#### Problems to solve
A. Using the text on MDR and SOAR, answer these short questions.
(i) Which three additional security services are named as ones an MDR provider should support?
(ii) Who carried out the SOAR analysis?
(iii) What market penetration is given for SOAR?
B. Does the text on MDR and SOAR agree with each statement below? Reply yes or no to each, and quote the words that decide it.
(i) Users are advised to put technologies ahead of outcomes.
(ii) The benefit rating of SOAR is moderate.
(iii) SOAR solutions include threat intelligence management capabilities.
*** Opening Document extract ***
User Recommendations
  • Focus on outcomes, not technologies. Organizations underinvested in technologies capable of threat detection and incident response (TDIR) such as EDR should favor contract vendors that provide the tools and deliver the desired outcomes.
  • Ensure that your MDR provider supports additional security services as your security maturity improves and business-driven risks change, so you don’t need to add additional vendors at a later time. These services include exposure management, penetration testing as a service (PTaaS) and cyber asset attack surface management (CAASM).
  • Assess if the MDR service deliverables focus on completeness, actionability and options for service provider follow-up incident response and threat-hunting activity.
  • Buy MDR for scalable repeatable use cases, co-managed to allow internal security teams to address custom requirements.
  • Examine co-managed security monitoring service offerings when adjacent capabilities are required to support the management and expansion of your own TDIR investments, such as EDR and SIEM.
  • Buy MDR services that offer a migration path to more self-service in the future. Looking for vendors that have open communication channels with analysts and delivery teams can support that goal.
Sample Vendors
Accenture; Arctic Wolf Networks; Critical Start; eSentire; Expel; Fortra; Optiv; Rapid7; Red Canary; Sophos
Gartner Recommended Reading
Peer Lessons Learned for Managed Detection and Response Service Implementation
Market Guide for Managed Detection and Response
Market Guide for Co-Managed Security Monitoring Services
How to Make a Successful Security Services RFP

SOAR

Analysis By: Eric Ahlm, Craig Lawson
Benefit Rating: Moderate
Market Penetration: 20% to 50% of target audience
Maturity: Early mainstream
Definition:
Security orchestration, automation and response (SOAR) solutions combine incident response, orchestration and automation, and threat intelligence (TI) management capabilities in a single solution. SOAR tools can be used for many security operations tasks, such as documenting and implementing processes, supporting security incident management, applying machine-based assistance to human security analysts and operators, and better operationalizing the use of TI.
*** Closing Document extract ***
*** Opening Data ***
DFT results

* monoclinic Cs₂Hg₂Se₃ in C2/m: HSE06 hybrid DFT mean atomic volume 36.5 Å3/atom
* AgAlSiTe4 in I-4: PET-OMAD-S (machine-learned potential) mean atomic volume 29.6 Å3/atom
*** Closing Data ***
#### Results in order
A.
(i) Exposure management, penetration testing as a service (PTaaS) and cyber asset attack surface management (CAASM).
(ii) Eric Ahlm and Craig Lawson.
(iii) 20% to 50% of target audience.

B.
(i) No: "Focus on outcomes, not technologies."
(ii) Yes: "Benefit Rating: Moderate"
(iii) Yes: "combine incident response, orchestration and automation, and threat intelligence (TI) management capabilities in a single solution"